**Your instructions**
Wherever the string "trimethylenemethane" occurs in a line of these records, report that line.

Collected data entries:
DFT results

[transition-state theory on r2SCAN+rVV10 (no better than guessing on published processes)] clean W(110) compared with amorphous SiO2 with an OH density of 4.1 nm⁻², initial uptake of trimethylaluminium after the inhibitor acetic acid (100 Pa; a full layer wherever it stays), at 10 Pa precursor (remark: this method missed its lab check on sticking probabilities; first steps on ideal surfaces, not a film's selectivity; one patch of a glass that a learned potential made; the limits are for a further step that takes 1 s or no time; the slab has a lower form; this approach missed its lab check on selectivity; uptake on SiO2 may be too low; uptake on W(110) is rough): lower bound on the uptake rate on W(110) relative to that on SiO2 at 150 °C, as log10 = -25.0, lower bound on the uptake rate on W(110) relative to that on SiO2 at 250 °C, as log10 = -20.0, upper limit of the common logarithm of the uptake rate on W(110) divided by that on SiO2, 150 °C = 3.5, upper limit of the common logarithm of the uptake rate on W(110) divided by that on SiO2, 250 °C = -14.0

DFT results

PET-MAD-S 1.6 (machine-learned potential) gives AgAl [P-6m2] a cell volume per atom of 16.5 A^3/atom. Measurements on AgAl (R-3m) find a volume of 17.18 Å³/atom (diffraction).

DFT results

the gas-phase reaction PtCl2(CO)2 → PtCl(CO)2 + Cl was studied in RPBE//PBE0-D3(BJ) (remark: not checked against measurements), where its enthalpy change for the reaction at 298 K equals 289.0 kJ/mol.
Within PW6B95-D3(BJ)//ωB97X-D3(BJ), the gas-phase ligand exchange Pt(CH3)3Cp + SiH2Cl2 → Pt(CH3)2CpCl + SiH2ClCH3 (remark: not checked against measurements) is found to have a molar reaction enthalpy ΔrH at T = 298 K of 14.2 kJ/mol.
the gas-phase reaction ZnCl(OiPr) → ZnCl(OH) + propene was studied in ωB97M(2)//PBE0-D3(BJ) (remark: not checked against measurements), where its ΔH(298 K) of reaction equals 60.6 kJ/mol.
Within ωB97M(2)//PBE0-D3(BJ), the gas-phase reaction WO2Cl2 + HF → WO2FCl + HCl is found to have a ΔH(298 K) of reaction of 2.8 kJ/mol.
Within r2SCAN-D4//PBE0-D3(BJ), the gas-phase reaction Si(nPr)(OMe)3 + NH3 → Si(NH2)(OMe)3 + C3H8 is found to have a ΔH(298 K) of reaction of -67.3 kJ/mol.
Within r2SCAN+rVV10//PBE0-D3(BJ), the gas-phase reaction Rh(EtCp)(chd) → Rh(EtCp) + chd (chd: 1,3-cyclohexadiene) (remark: not checked against measurements) is found to have an enthalpy change for the reaction at 298 K of 360.2 kJ/mol.
Within rev-vdW-DF2//PBE0-D3(BJ), the gas-phase reaction Ru(C6H6)(tmm) → Ru(tmm) + C6H6 (tmm: trimethylenemethane) (remark: not checked against measurements) is found to have an enthalpy change for the reaction at 298 K of 297.5 kJ/mol.
the gas-phase reaction AlH2(CH3CH(CH3)O) → AlH2(CH3) + CH3CHO was studied in optB88-vdW//PBE0-D3(BJ) (remark: not checked against measurements), where its enthalpy change for the reaction at 298 K equals 169.5 kJ/mol.
Within ωB97M(2)//PBE0-D3(BJ), the gas-phase reaction InH3 + HF → InH2F + H2 (remark: not checked against measurements) is found to have a ΔH(298 K) of reaction of -66.9 kJ/mol.
the gas-phase reaction MoI4 + H2 → MoHI3 + HI was studied in r2SCAN-D4//PBE0-D3(BJ) (remark: not checked against measurements), where its ΔH(298 K) of reaction equals 129.8 kJ/mol.
the gas-phase reaction SiHMe(OEt)2 → Si(OEt)2 + CH4 was studied in ωB97M(2)//PBE0-D3(BJ), where its ΔH(298 K) of reaction equals 124.5 kJ/mol.
the gas-phase reaction SiHMe(OEt)2 + H2O → SiMe(OH)(OEt)2 + H2 was studied in CCSD(T)//PBE0-D3(BJ), where its ΔH(298 K) of reaction equals -109.6 kJ/mol.
the gas-phase reaction TaCl4(NEt2) → TaHCl4 + EtN=CHMe was studied in ωB97M(2)//PBE0-D3(BJ) (remark: not checked against measurements), where its ΔH(298 K) of reaction equals 203.2 kJ/mol.
Within PW6B95-D3(BJ)//ωB97X-D3(BJ) (ωB97X-V for some structures), the gas-phase reaction Ru(tmm)(CO)2 + C6H5OH → RuH(OC6H5)(tmm)(CO)2 (second reactant: a molecular model of a phenolic hydroxyl; surface modeled: an oxidised carbon mask, or a resist; tmm: trimethylenemethane) (remark: not checked against measurements; a species has a lower, rearranged form; a species is a high-lying triplet, not what would really form) is found to have a molar reaction enthalpy ΔrH at T = 298 K of 158.3 kJ/mol.
the gas-phase reaction WOF4 + NH3 → WOF3(NH2) + HF was studied in r2SCAN-D4//PBE0-D3(BJ) (remark: not checked against measurements), where its ΔH(298 K) of reaction equals 63.3 kJ/mol.
the gas-phase protolysis Ir(acac)(cod) + CH3OH → Ir(CH3O)(cod) + Hacac (Hacac: acetylacetone (enol), acac: acetylacetonate, cod: 1,5-cyclooctadiene) was studied in ωB97M-V//ωB97X-D3(BJ) (remark: this method missed its lab check on transition metals' reaction enthalpies), where its molar reaction enthalpy ΔrH at T = 298 K equals 152.7 kJ/mol, its reaction Gibbs free energy (T = 100 °C, p = 1 bar) equals 139.5 kJ/mol, its reaction Gibbs free energy (T = 200 °C, p = 1 bar) equals 135.8 kJ/mol, its reaction Gibbs free energy (T = 300 °C, p = 1 bar) equals 132.2 kJ/mol and its reaction Gibbs free energy (T = 400 °C, p = 1 bar) equals 128.5 kJ/mol.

**Answer box**
Within rev-vdW-DF2//PBE0-D3(BJ), the gas-phase reaction Ru(C6H6)(tmm) → Ru(tmm) + C6H6 (tmm: trimethylenemethane) (remark: not checked against measurements) is found to have an enthalpy change for the reaction at 298 K of 297.5 kJ/mol.
Within PW6B95-D3(BJ)//ωB97X-D3(BJ) (ωB97X-V for some structures), the gas-phase reaction Ru(tmm)(CO)2 + C6H5OH → RuH(OC6H5)(tmm)(CO)2 (second reactant: a molecular model of a phenolic hydroxyl; surface modeled: an oxidised carbon mask, or a resist; tmm: trimethylenemethane) (remark: not checked against measurements; a species has a lower, rearranged form; a species is a high-lying triplet, not what would really form) is found to have a molar reaction enthalpy ΔrH at T = 298 K of 158.3 kJ/mol.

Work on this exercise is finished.